*WHAT YOU ARE ASKED TO DO*. Please print every line of the listing, unchanged.

*DATASET EXTRACT*.
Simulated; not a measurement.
{"formula": "K2SnSeS", "space_group": "P2_1/m", "property": "Mössbauer parameters", "of": {"nucleus": "119Sn"}, "method": {"name": "r²SCAN+rVV10", "program": "dft", "known_error": "In our tests its isomer shifts missed 27 measured ones by 0.12 mm/s on average, and its splittings were typically a quarter off, and too large for tin(II)."}, "notes": ["The parameters are for atoms at rest. Velocities are for the γ ray of 23.87 keV. The splitting has the sign of eQVzz, for the excited level's tabulated quadrupole moment Q of −132 mb (Stone, IAEA, INDC(NDS)-0833, 2021).", "The isomer shift is against CaSnO₃ or SnO₂, from the density at the nucleus by a straight line that is fitted to the measured shifts of 27 sites. How well it ranks similar crystals hasn't been tested.", "Spin–orbit coupling is left out, which can move the gradients at and beside Sn. In our tests it moved some heavy elements' by next to nothing, and Bi's in Bi₂Se₃ by over half.", "The remaining notes are on the crystal's structure and ground state.", "The gap in r²SCAN+rVV10 is typically 20 to 30% too narrow, by our tests."], "structure": {"cell": {"a": 7.021, "b": 4.147, "c": 11.632, "beta": 103.78}, "sites": [["K", "2e", 0.1871, 0.25, 0.378], ["K", "2e", 0.7781, 0.25, 0.9998], ["Sn", "2e", 0.3385, 0.25, 0.7651], ["Se", "2e", 0.6987, 0.25, 0.3892], ["S", "2e", 0.015, 0.25, 0.8134]], "relaxed_in": "r²SCAN+rVV10", "starting_structure": "a calculated one from the Alexandria database"}, "values": {"sites": {"Sn": {"isomer_shift_mm_per_s": 2.51, "quadrupole_splitting_mm_per_s": 1.63, "Vzz_1e21_V_per_m2": -19.2, "asymmetry": 0.39, "Vzz_axis": "at 44° to its shortest bond (to S)"}}}, "ground_state": {"method": "r²SCAN+rVV10", "program": "dft", "energy_above_hull_meV_per_atom": 86, "magnetic_order": "none"}, "notes_on_the_results": {"notes": ["By Löwdin's projections, Sn's valence shell holds 1.63 s and 2.17 p electrons, of which the p orbital along the axis of Vzz holds 0.92 electrons, and the two across it 0.63 each on average. These counts move charge from anions to cations, so they compare only between sites with like neighbours, and to about 0.03 electron. In our tests such counts followed large changes of a gradient, but not always those of about 10%. In a few test crystals an s electron was worth about +3.6 mm/s of shift, and a p electron −0.4."]}, "run_times": {"this_property": ["r²SCAN+rVV10 single point with electric field gradients (10 atoms, 120 k-points): 10 s on 16 vCPUs (Intel Xeon).", "r²SCAN+rVV10 single point (10 atoms, 120 k-points): 18 s on 16 vCPUs (Intel Xeon).", "Together these used 7.5 vCPU-minutes."]}}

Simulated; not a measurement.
{"material": "amorphous Tb₀.₆Si₀.₄O₁.₇ on GaN", "family": "amorphous insulators on GaN and silicon carbide", "design": {"channel": "GaN", "host": "Tb", "guest": "Si", "share": 0.4, "nitrogen": 0}, "what": "one periodic stack of amorphous Tb₀.₆Si₀.₄O₁.₇ and GaN(0001), with two interfaces", "formula": "Ga120Tb24H18N120O77Si16", "method": "Quenched from the melt with the learned potential PET-MAD, and partly relaxed in r²SCAN (our DFT code) with the channel's inner planes held. The barriers use this stack's line-up, HSE06 edges for the channel, and dielectric-dependent PBE0 edges for the vibrating glass. The channel is two mirrored halves, whose backs are capped with hydrogen and face each other across a gap.", "check_against_measurements": {"summary": "Barriers for holes were compared with 18 photoemission values from three groups, mostly of simple oxides on GaN. A change of insulator within one group's values was 0.63 eV off, against 1.03 eV for predicting no change, but among the metal oxides alone it was hardly better than predicting no change. Barriers for electrons failed the same check (1.6 eV off, no better than no change), and oxynitrides, the interface's own dipole and the other properties are unchecked.", "properties": {"barrier for holes": {"bar": "missed, with an error in a change of 0.63 eV, where 0.5 was allowed and predicting no change gives 1.03", "least_change_taken_as_resolved": "0.65 eV"}}, "failed": {"barrier for electrons": "an error in a change of 1.63 eV, against a bar of 0.50 and 1.60 for predicting no change"}}, "known_limit": "Against 12 measured cases on GaN and SiC, ten of this method's conduction edges were within about 0.8 eV, as often high as low. MgO's was about 3 eV too low, and that of an oxide of Al and Ti 1.5 eV too high. So a change in the barrier for electrons between insulators was no better than predicting none. Where our DFT code holds a lanthanide's 4f shell in the core, it uses pslibrary's PAW files with an added f projector. That projector was set by agreement with VASP, so a repeat in VASP isn't wholly independent.", "caveats": ["The learned potential treated Tb as Y. DFT has Tb with its 4f shell in the core, so the edges leave out any 4f levels.", "By our own rule, a cell is partly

*EXERCISE ANSWER*.
Simulated; not a measurement.
{"formula": "K2SnSeS", "space_group": "P2_1/m", "property": "Mössbauer parameters", "of": {"nucleus": "119Sn"}, "method": {"name": "r²SCAN+rVV10", "program": "dft", "known_error": "In our tests its isomer shifts missed 27 measured ones by 0.12 mm/s on average, and its splittings were typically a quarter off, and too large for tin(II)."}, "notes": ["The parameters are for atoms at rest. Velocities are for the γ ray of 23.87 keV. The splitting has the sign of eQVzz, for the excited level's tabulated quadrupole moment Q of −132 mb (Stone, IAEA, INDC(NDS)-0833, 2021).", "The isomer shift is against CaSnO₃ or SnO₂, from the density at the nucleus by a straight line that is fitted to the measured shifts of 27 sites. How well it ranks similar crystals hasn't been tested.", "Spin–orbit coupling is left out, which can move the gradients at and beside Sn. In our tests it moved some heavy elements' by next to nothing, and Bi's in Bi₂Se₃ by over half.", "The remaining notes are on the crystal's structure and ground state.", "The gap in r²SCAN+rVV10 is typically 20 to 30% too narrow, by our tests."], "structure": {"cell": {"a": 7.021, "b": 4.147, "c": 11.632, "beta": 103.78}, "sites": [["K", "2e", 0.1871, 0.25, 0.378], ["K", "2e", 0.7781, 0.25, 0.9998], ["Sn", "2e", 0.3385, 0.25, 0.7651], ["Se", "2e", 0.6987, 0.25, 0.3892], ["S", "2e", 0.015, 0.25, 0.8134]], "relaxed_in": "r²SCAN+rVV10", "starting_structure": "a calculated one from the Alexandria database"}, "values": {"sites": {"Sn": {"isomer_shift_mm_per_s": 2.51, "quadrupole_splitting_mm_per_s": 1.63, "Vzz_1e21_V_per_m2": -19.2, "asymmetry": 0.39, "Vzz_axis": "at 44° to its shortest bond (to S)"}}}, "ground_state": {"method": "r²SCAN+rVV10", "program": "dft", "energy_above_hull_meV_per_atom": 86, "magnetic_order": "none"}, "notes_on_the_results": {"notes": ["By Löwdin's projections, Sn's valence shell holds 1.63 s and 2.17 p electrons, of which the p orbital along the axis of Vzz holds 0.92 electrons, and the two across it 0.63 each on average. These counts move charge from anions to cations, so they compare only between sites with like neighbours, and to about 0.03 electron. In our tests such counts followed large changes of a gradient, but not always those of about 10%. In a few test crystals an s electron was worth about +3.6 mm/s of shift, and a p electron −0.4."]}, "run_times": {"this_property": ["r²SCAN+rVV10 single point with electric field gradients (10 atoms, 120 k-points): 10 s on 16 vCPUs (Intel Xeon).", "r²SCAN+rVV10 single point (10 atoms, 120 k-points): 18 s on 16 vCPUs (Intel Xeon).", "Together these used 7.5 vCPU-minutes."]}}

Simulated; not a measurement.
{"material": "amorphous Tb₀.₆Si₀.₄O₁.₇ on GaN", "family": "amorphous insulators on GaN and silicon carbide", "design": {"channel": "GaN", "host": "Tb", "guest": "Si", "share": 0.4, "nitrogen": 0}, "what": "one periodic stack of amorphous Tb₀.₆Si₀.₄O₁.₇ and GaN(0001), with two interfaces", "formula": "Ga120Tb24H18N120O77Si16", "method": "Quenched from the melt with the learned potential PET-MAD, and partly relaxed in r²SCAN (our DFT code) with the channel's inner planes held. The barriers use this stack's line-up, HSE06 edges for the channel, and dielectric-dependent PBE0 edges for the vibrating glass. The channel is two mirrored halves, whose backs are capped with hydrogen and face each other across a gap.", "check_against_measurements": {"summary": "Barriers for holes were compared with 18 photoemission values from three groups, mostly of simple oxides on GaN. A change of insulator within one group's values was 0.63 eV off, against 1.03 eV for predicting no change, but among the metal oxides alone it was hardly better than predicting no change. Barriers for electrons failed the same check (1.6 eV off, no better than no change), and oxynitrides, the interface's own dipole and the other properties are unchecked.", "properties": {"barrier for holes": {"bar": "missed, with an error in a change of 0.63 eV, where 0.5 was allowed and predicting no change gives 1.03", "least_change_taken_as_resolved": "0.65 eV"}}, "failed": {"barrier for electrons": "an error in a change of 1.63 eV, against a bar of 0.50 and 1.60 for predicting no change"}}, "known_limit": "Against 12 measured cases on GaN and SiC, ten of this method's conduction edges were within about 0.8 eV, as often high as low. MgO's was about 3 eV too low, and that of an oxide of Al and Ti 1.5 eV too high. So a change in the barrier for electrons between insulators was no better than predicting none. Where our DFT code holds a lanthanide's 4f shell in the core, it uses pslibrary's PAW files with an added f projector. That projector was set by agreement with VASP, so a repeat in VASP isn't wholly independent.", "caveats": ["The learned potential treated Tb as Y. DFT has Tb with its 4f shell in the core, so the edges leave out any 4f levels.", "By our own rule, a cell is partly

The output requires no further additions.